In the last couple of days and almost a week, her blog story, “Coming where I’m from” she expressed that her memories of Milwaukee began when she was younger. She grew up in the city, but didn’t consider the city her home. In her story, she comments deeply:

It is in Milwaukee though that my fondest memories were not great. Tuetonia and Locust is where I remember playing on the playground before bullets rang out. When I think of Milwaukee, I think of it as the physical place where my brothers failed to escape its destructible trajectory. It is in Milwaukee where I’ve experienced some of my scariest moments.  I remember waking up in the middle of the night to a burning house. It was in Milwaukee where several men beat me as a young woman with bats and the hardiness of the concrete. It was right there in that city, where I slugged on public transportation to get minimum wage just to buy basic necessities. When I think of Milwaukee I think of the food stamps, the hours of waiting for healthcare, the roaches on the wall, the desperate competition for school clothes, the long lines at Aldi, the boys who got shot, the men that went to prison, the girls who became mothers, the babies who were left alone.  It is there, in Milwaukee, where I learned the instant gratification of sex, drugs, and money. It is there where I learned the disillusion of basketball dreams and rapping careers.

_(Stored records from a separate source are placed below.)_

S -1.96 2.181 -5.616
S 1.955 2.182 -5.621
S 5.411 2.195 -5.598
Se -3.705 5.599 -5.555
Se 3.701 5.595 -5.553
Se 3.685 -0.906 -5.545
Se -0.002 5.327 -5.433
Cu -1.832 2.203 -3.36
Cu 1.828 2.204 -3.367
Cu 3.686 -1.118 -3.128
Se 0.001 0.896 -2.475

Pd in place of one Cu atom (Cu23P8PdS16Se16, charge +1), loosely relaxed in r2SCAN:
64
Lattice="7.3707 6.5095 -6.2376 7.3707 -6.5095 -6.2376 -7.3707 6.5095 -6.2376" pbc="T T T"
P 7.347 5.226 -15.632
S 5.603 4.272 -14.963
S 9.102 4.293 -14.957
Se 3.728 7.715 -14.807
Cu 1.903 4.387 -12.762
Cu 5.531 4.261 -12.704
Cu 9.222 4.272 -12.7
Cu 1.846 10.807 -12.696
P 3.727 1.186 -12.597
Cu 7.392 1.099 -12.514
P 11.065 1.193 -12.521
P 3.699 7.717 -12.522
Cu 0.085 1.155 -12.277
S 2.05 2.281 -11.978
S 5.432 2.172 -11.858
S 9.34 2.18 -11.84
Se 3.721 5.624 -11.786
S 1.962 8.702 -11.85
Se 0.01 5.363 -11.679
Se 7.376 5.346 -11.626
Se -0.019 11.848 -11.641
Pd 1.489 1.906 -9.748
Cu -1.842 8.718 -9.675
Cu -1.641 2.178 -9.573
Cu 5.538 2.197 -9.582
Cu 9.19 2.201 -9.568
Cu 1.837 8.709 -9.59
P 7.355 -1.185 -9.445
Cu 3.688 -1.093 -9.382
Cu 11.052 -1.052 -9.368
P 0.022 5.348 -9.424
P 7.37 5.305 -9.386
Cu 3.678 5.427 -9.363
S 9.094 -2.157 -8.767
S -1.711 4.329 -8.756
S 1.704 4.347 -8.752
S 5.644 -2.185 -8.739
Se 7.348 0.929 -8.658
S 5.633 4.31 -8.728
S 9.094 4.305 -8.713
Se -0.027 7.454 -8.696
Se 3.608 1.166 -8.635
Se -3.684 7.669 -8.608
Se 3.7 7.677 -8.538
Se -0.12 0.781 -8.418
Cu 5.518 -2.206 -6.482
Cu -1.871 4.323 -6.506
Cu 1.871 4.332 -6.512
Cu 5.491 4.301 -6.481
Cu 7.376 1.112 -6.252
P 3.65 1.165 -6.318
Cu -0.011 1.16 -6.001
S 5.392 2.183 -5.687
S 5.417 -4.3 -5.599
Se 3.672 -0.916 -5.557
S 1.963 2.235 -5.622
S -1.979 2.25 -5.572
Se -3.7 5.616 -5.57
Se -0.004 5.357 -5.451
Se 3.686 5.608 -5.54
Cu 1.79 2.232 -3.369
Cu -1.764 2.191 -3.303
Cu 3.688 -1.114 -3.125
Se 0.029 0.879 -2.352

Pd in place of one Cu atom (Cu23P8PdS16Se16, atomic moments summing to 0.8 μB), loosely relaxed in r2SCAN:
64
Lattice="7.3707 6.5095 -6.2376 7.3707 -6.5095 -6.2376 -7.3707 6.5095 -6.2376" pbc="T T T"
P 7.34 5.237 -15.622
S 5.605 4.254 -14.962
S 9.094 4.29 -14.954
Se 3.714 7.71 -14.792
Cu 1.915 4.402 -12.775
Cu 5.528 4.261 -12.702
Cu 9.227 4.274 -12.698
Cu 1.849 10.802 -12.695
P 3.715 1.193 -12.604
Cu 7.398 1.097 -12.513
P 11.067 1.19 -12.531
P 3.702 7.718 -12.529
Cu 0.068 1.15 -12.259
S 2.039 2.28 -12.008
S 5.437 2.165 -11.869
S 9.341 2.18 -11.84
Se 3.725 5.626 -11.778
S 1.969 8.699 -11.846
Se 0.018 5.364 -11.682
Se 7.375 5.344 -11.629
Se -0.016 11.843 -11.634
Pd 1.481 2 -9.772
Cu -1.676 2.201 -9.586
Cu 5.497 2.193 -9.603
Cu 9.193 2.2 -9.579
Cu -1.839 8.701 -9.648
Cu 1.85 8.713 -9.59
P 7.356 -1.171 -9.443
Cu 3.686 -1.082 -9.377
Cu 11.057 -1.062 -9.363
P 7.367 5.298 -9.385
P 0.021 5.355 -9.421
Cu 3.682 5.411 -9.359
S 9.088 -2.161 -8.774
S 5.644 -2.175 -8.735
Se 7.34 0.929 -8.672
S -1.708 4.333 -8.749
S 5.635 4.296 -8.724
S 9.092 4.299 -8.711
S 1.703 4.358 -8.745
Se -0.008 7.454 -8.683
Se 3.597 1.176 -8.591
Se -3.685 7.652 -8.61
Se -0.123 0.773 -8.46
Se 3.715 7.671 -8.543
Cu 5.52 -2.205 -6.475
Cu -1.88 4.326 -6.501
Cu 1.877 4.325 -6.504
Cu 5.498 4.287 -6.474
Cu 7.376 1.108 -6.256
P 3.67 1.17 -6.318
Cu -0.001 1.144 -6.041
S 5.405 2.18 -5.655
S 5.412 -4.3 -5.6
S -1.966 2.243 -5.584
S 1.973 2.227 -5.615
Se -3.704 5.623 -5.562
Se 3.678 -0.918 -5.547
Se -0.002 5.354 -5.454
Se 3.695 5.61 -5.537
Cu 1.783 2.219 -3.364
Cu -1.754 2.21 -3.322
Cu 3.688 -1.125 -3.123
Se 0.014 0.868 -2.345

It didn’t build my character, as people say poverty does, it built angst, dejection, and posttraumatic stress. It harbored in me, for years after going down south for college, a deep sense of inadequacy and eventually survivor’s guilt. I began to feel guilty that all of my greatest memories-falling in love, meeting lifelong friends, traveling the world, finding amazing mentors, becoming engulfed in life altering projects, getting married, graduating, starting a family-were not in Milwaukee. Even driving, learning to pay bills, becoming independent, discovering how to control my emotions, turning away from a culture of violence, and other basic life changes happened to me away from my family and surely outside of the small city I grew up in. I grew further and further away from the people whom I considered my family and visiting became much more of a chore and far less of a comfort.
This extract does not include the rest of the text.